Search code examples
protocol-buffersgoogle-cloud-pubsub

Pub/Sub Get schema from topic


I want to use schemas to validate data before publishing via Google Pub Sub in Python. I associated a schema to a topic (gcloud pubsub topics create with --schema flag). In the publisher or subscribe code, is it possible to retrieve the schema class from the topic, similar to how it is possible to retrieve the encoding topic.schema_settings.encoding? Or do we need to copy/make accessible the .proto file and generate classes in the appropriate repos when we need to publish or parse messages?

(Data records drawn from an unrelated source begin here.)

* strontium aluminum phosphide Sr3Al2P4 (C2/c), interstitial Al (Al_i): DD-RSH-CAM transition level above valence band (+3/+2) 1.33 eV, transition level below conduction band (+3/+2) 0.85 eV, transition level above valence band (+2/+1) 1.37 eV, transition level below conduction band (+2/+1) 0.80 eV, transition level above valence band (+1/0) 1.69 eV, transition level below conduction band (+1/0) 0.48 eV
* Ca2Ga1.5Al0.5O5 (Ima2), disordered solid solution: r²SCAN mixing energy 2.1 meV/atom, interaction parameter 0.051 eV per shared site, density 4.32 g/cm³, volume above Vegard's law 0.1 %
* Y2WO6 (yttrium oxytungstate) (P212121), (0 0 1) slab, O-terminated, with O beneath, from the bulk band edges: HSE ionization potential 8.91 eV
* sodium thallium fluoride NaTl2F3 (Immm): r²SCAN+rVV10 computed layer band gap 2.01 eV, computed layer band gap with spin-orbit coupling 1.83 eV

Simulation summary

Q: What does r²SCAN+rVV10 give for cation-codoped polar orthorhombic ZrO2 containing Ga (6.25% of cation sites) and Ta (6.25% of cation sites) (zero stress, single Zr28Ga2Ta2O64 SQS cell, homogeneous polarization switching with polar and spacer layers interchanged) (remark: not checked against measurements; the band's highest image may be no saddle; another path to the same state is lower)?
A: The switching barrier is 68.4 meV per formula unit.

Task: estimate the r²SCAN+rVV10 result for polar o-ZrO2 with 3.12% of the cations replaced by Ba and 1.56% of the O sites left vacant as compensation (Zr31BaO63 SQS (one configuration), (111) film strained biaxially by 0%, collective polarization reversal with role reversal of polar and spacer layers) (remark: not checked against measurements).
Answer: switching barrier 54.4 meV per formula unit, energy of the reversed state relative to the start, with the dopants left in place 30.3 meV per formula unit, spontaneous polarization (half the charge switched along c) 48.8 μC/cm² and spontaneous polarization (normal to the film) 28.4 μC/cm²

Q: What does DFT (PBEsol) give for cation–anion codoped Pca2₁ HfO2 (Al on 12.5% of cation sites, F on 6.25% of anion sites) (zero stress, single Hf28Al4O60F4 SQS, homogeneous polarization switching via the tetragonal phase) (remark: not checked against measurements; a more distorted form of the stress-free polar phase is lower; the tetragonal structure is distorted)?
A: The switching barrier is 44.8 meV per formula unit, the energy of the reversed state relative to the start, with the dopants left in place is 29.1 meV per formula unit and the spontaneous polarization (half the charge switched along c) is 41.1 μC/cm².

Task: estimate the DFT-LDA result for wurtzite Al0.67Sc0.33N with Lu on 2.08% of the cation sites (stress-free, one quasi-random Al31Sc16LuN48 cell, uniform polarization reversal through the layered hexagonal structure) (remark: not checked against measurements).
Answer: switching barrier 46.3 meV per formula unit, energy of the reversed state relative to the start, with the dopants left in place 3.2 meV per formula unit and spontaneous polarization (half the charge switched along c) 106.6 μC/cm²

Q: What does r²SCAN+rVV10 give for polar o-ZrO2 with 6.25% of the cations replaced by Y and 1.56% of the O sites left vacant as compensation ((001) film, equibiaxial strain -2%, one SQS realization (Zr30Y2O63), lowest unconstrained path found for polarization switching in 32 f.u.) (remark: not checked against measurements)?
A: The switching barrier is 25.5 meV per formula unit.

Task: estimate the r²SCAN+rVV10 result for wurtzite Al0.67Sc0.33N with Mg on 12.5% of the cation sites and compensating vacancies on 4.17% of the N sites (stress-free, one quasi-random Al26Sc16Mg6N46 cell, lowest unconstrained path found for polarization reversal in 48 formula units) (remark: not checked against measurements; its saddle is one of uniform reversal).
Answer: switching barrier 15.0 meV per formula unit

Task: estimate the HSE06 on r²SCAN+rVV10 geometries result for wurtzite Ga0.75Sc0.25N containing 16.7 at.% boron relative to total cations (zero external stress, single Ga28Sc12B8N48 SQS cell, concerted ferroelectric switching via layered hexagonal geometry) (remark: not checked against measurements).
Answer: switching barrier 236.2 meV per formula unit

Q: What does r2SCAN meta-GGA give for wurtzite AlN with Sc on 25% of the cation sites, with the dopants filling adjacent basal planes in turn (stress-free, Al36Sc12N48 cell, uniform polarization reversal through the layered hexagonal structure) (remark: not checked against measurements)?
A: The switching barrier is 158.8 meV per formula unit and the energy of the reversed state relative to the start, with the dopants left in place is -0.2 meV per formula unit.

{"compound": "orthorhombic AgCr2Se3Cl", "space_group": "Ima2, #46", "method": "r2SCAN", "theoretical density [g/cm^3]": 5.24, "formation energy with respect to competing phases [meV/atom]": 25, "cohesion energy [eV/atom]": 3.48}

Note: I was following this tutorial

publisher_client = PublisherClient()
topic_path = publisher_client.topic_path(project_id, topic_id)

# Get the topic encoding type.
topic = publisher_client.get_topic(request={"topic": topic_path})
encoding = topic.schema_settings.encoding

# Instantiate a protoc-generated class defined in `us-states.proto`.
state = us_states_pb2.StateProto()
state.name = "Alaska"
state.post_abbr = "AK"

Solution

  • You can retrieve schemas e.g. gcloud pubsub schemas [list|describe] ...

    And, as with all gcloud commands, they're backed by an API:

    gcloud pubsub schemas describe ... --log-http

    Can be found in APIs Explorer projects.schemas.get

    And, because they're part of the service's API, they are accessible through SDKs too:

    from google.cloud import pubsub_v1
    
    
    schema_service_client = pubsub_v1.SchemaServiceClient()
    
    project = "..."
    schema = "..."
    
    name = f"projects/{project}/schemas/{schema}"
    s = schema_service_client.get_schema(name=name)
    print(s.definition)
    

    s is type Schema

    But, you probably don't want to do this!

    It would require that you build the types (programmatically) at runtime which is possible but ill-advised.

    You should consider publishing your protobufs (and consider generating the language stubs) centrally, making these accessible to your developers and letting them access them for use.